How to take back control of your digital privacy before you graduate
How to take back control of your digital privacy before you graduate
https://www.idsnews.com/article/2026/04/sponsored-how-to-take
Publish Date: 2026-04-24 11:51:00
Source Domain: www.idsnews.com
Your digital footprint is bigger than you think. Four years of university accounts, streaming subscriptions, food delivery apps, study platforms, and social media means a significant amount of personal data sitting across a large number of services—most of which you probably set up quickly and have not thought about since.
Graduation is a natural moment to take stock. Before you move on to whatever comes next, it is worth spending a few hours getting your digital life in order.

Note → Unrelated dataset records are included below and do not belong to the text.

Cd3 Mg1 S6 Zn2 (space group P3m1), at the lattice parameters of MgCd<sub>3</sub>Zn<sub>2</sub>Se<sub>6</sub> by DFT-PBEsol → elastic stiffness c13 14.40 GPa, elastic stiffness c33 73.17 GPa, elastic stiffness c44 19.17 GPa, Poisson's ratio (Voigt–Reuss–Hill average) 0.234, longitudinal acoustic velocity (polycrystalline average) 4.071 km s⁻¹, polycrystalline shear wave velocity 2.400 km s⁻¹
S7 Sn4 Te1 (space group P3m1) by rVV10 → Hill shear modulus 18.32 GPa, Young's modulus (Voigt–Reuss–Hill average) 46.46 GPa, elastic stiffness c11 102.8 GPa, elastic stiffness c12 30.70 GPa, elastic stiffness c13 16.73 GPa
NaZnPbSb (space group F-43m) by vdW-DF3-opt2 → longitudinal acoustic velocity (polycrystalline average) 2.552 km s⁻¹, polycrystalline shear wave velocity 0.936 km s⁻¹, elastic Debye temperature θ<sub>D</sub> 105.8 K
Au2 Ca4 O1 (space group P2<sub>1</sub>/m) by vdW-DF-C09 (remark: doubtful: it includes the strain energy of another functional's geometry) → enthalpy of formation -1.28 eV/atom
NaAu3ZrSe2S2 (space group Cmm2) by r2SCAN0+SOC → calculated E<sub>g</sub> (direct) 1.847 eV, median of the optical transition energies 5.853 eV
Ga2 Pb1 Pt2 (space group P6<sub>3</sub>/mmc) by BEEF-vdW → calculated band gap 0.00 eV
In1 Li1 Se3 Zn1 (space group Cm) by DFT-PBEsol → Hill shear modulus 16.85 GPa, Young's modulus (Voigt–Reuss–Hill average) 44.45 GPa, Poisson's ratio (Voigt–Reuss–Hill average) 0.319, longitudinal acoustic velocity (polycrystalline average) 3.644 km s⁻¹, polycrystalline shear wave velocity 1.879 km s⁻¹
Cd1 Pb3 Se4 (space group Amm2), at the lattice parameters of Pb<sub>3</sub>CdS<sub>4</sub> by B1WC → calculated band gap 0.51 eV
F6 Sb1 Tl1 (space group R-3m), input structure in space group C2/m by DFT-PBEsol → bulk modulus B<sub>0</sub> 19 GPa
Al4InGaP4As2 (space group Cm), +4.5% uniaxial strain along [001] by DFT-PBEsol → average electron effective mass 0.34 mₑ
Mo2 Ru1 (space group P-3m1) by r2SCAN+rVV10 → enthalpy of formation 0.19 eV/atom
Ta5Fe (space group P4/mmm) by DFT-PBEsol → density of electronic states g(E) within roughly 0.2 eV on either side of the Fermi level 0.821 states/eV per atom, spin polarization around the Fermi energy 5.24 %, Hill shear modulus 69.13 GPa, Young's modulus (Voigt–Reuss–Hill average) 187.5 GPa, elastic stiffness c11 305.5 GPa, elastic stiffness c12 186.4 GPa
Ga1 N6 Sc5 (space group C2/m) by MS1 (remark: doubtful) → average electron effective mass 0.33 mₑ
Ag1 Mg5 Rh1 (space group P4/mmm) by PBEsol+DMFT → max. long-lived d moment (PM state) 0.032 μB, highest instantaneous on-site magnetic moment of the d electrons 0.851 μB, quasiparticle mass enhancement 1.013
TaNbVN3 (space group P3m1), +1.5% biaxial strain in the (0001) plane by r2SCAN-L → volume per atom 10.5 Å3/atom
O2 Zr1 (space group P4<sub>2</sub>/nmc), shear strain of +0.75% between the [100] and [001] directions by DFT-PBEsol (remark: doubtful) → harmonic average of the effective mass of holes over crystal directions 1.534 mₑ
Cs3 F6 Tb1 (space group Fm-3m) by DFT-r2SCAN → volume per atom 24.8 Å3/atom; vs experiment: volume = 23.53 Å³/atom (diffraction)
Fe2 Sn3 V1 (space group Cmmm) by PET-OMat-S (machine-learned potential) → volume per atom 18.8 Å3/atom
CoPd2PtTe6 (space group R-3), at 1 GPa by HSE12s → calculated band gap 0.00 eV
As1 In8 N2 P3 Sb2 (space group C2) by DFT-PBEsol → enthalpy of formation -0.05 eV/atom
Co1 Ni3 (space group P-6m2), +0.5% equibiaxial strain in (0001) by DFT (LDA) → calculated band gap 0.00 eV
Au1 Bi1 Li2 (space group Cmcm) by PET-OMat-S (machine-learned potential) → enthalpy of formation -0.42 eV/atom
CrAu2 (space group I4/mmm), -1.2% uniaxial strain along [001] by r2SCAN+rVV10 → volume per atom 16.6 Å3/atom
Br1 In1 (space group Pm-3m) by GW (G0W0 from HSE06) → calculated E<sub>g</sub> (direct) 2.241 eV; vs experiment: Br1 In1 (Cmcm): smallest direct gap = 2.33 eV (2 K, polarised reflection)
Ag2 Cu1 Mn3 (space group Pm) by GAM → net magnetic moment μ 0.66 μB/atom
In1 Se1 (space group C2/m), under uniaxial strain of -2% in the [100] direction by rSCAN → calculated band gap 1.39 eV; vs experiment: unstrained In1 Se1 (phase not stated): band gap = 1.26 eV
As2 Ba1 Cu4 (space group R-3m), +0.8% equibiaxial strain in (0001) by DFT-r2SCAN → volume per atom 18.1 Å3/atom; vs experiment: unstrained As2 Ba1 Cu4 (R-3m): volume = 18.09 Å³/atom (diffraction)
RuIrCu2Al2 (space group Fmm2) by PET-OMat-S (machine-learned potential) → volume per atom 13.9 Å3/atom
Au1 Ir2 Zr1 (space group P4/mmm) by DFT-r2SCAN → density of electronic states g(E) within roughly 0.2 eV on either side of the Fermi level 0.734 states/eV per atom, Fermi velocity averaged over the Fermi surface 3.448 10⁵ m/s
LaMnSbO6 (space group P312), at 3 GPa by PBEsol+U → volume per atom 12.9 Å3/atom
C1 Si8 Sn1 (space group R3m) by DFT (LDA) → density of electronic states g(E) within roughly 0.2 eV on either side of the Fermi level 0.112 states/eV per atom
As1 Ga1 In4 Sb4 (space group R3m) by DFT-r2SCAN → ρ<sub>calc</sub> 5.527 g/cc, nearest-neighbor distance averaged over all atoms 2.744 angstrom, length of lattice vector a 4.525 angstrom, c-axis length 55.45 angstrom, average of the 4 shortest interatomic distances from the In site 2.797 angstrom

Open your inbox and search for registration confirmation emails. The results will almost certainly surprise you. Platforms you used once for a class project, apps you downloaded during freshers’ week and services you signed up for to access a single piece of content all hold some version of your personal data. You can also read our website’s privacy policy here to see how IDS collects, uses and protects reader information.
Work through the list and close the accounts you no longer need. Where deletion is not an option, update the information held to a minimum. Fewer active accounts means fewer potential breach points, and it makes the accounts you do keep easier to monitor.
The accounts worth locking down properly
Not all accounts carry equal risk. Your mail account is the one that matters most as it’s the recovery route for everything else. If someone gains access to your inbox, they can work through your other accounts using password reset links, and therefore two-factor authentication on your email is the single most effective security step most students have not yet taken.
Banking apps, cloud storage and any account connected to a payment method should also have two-factor authentication enabled as a baseline.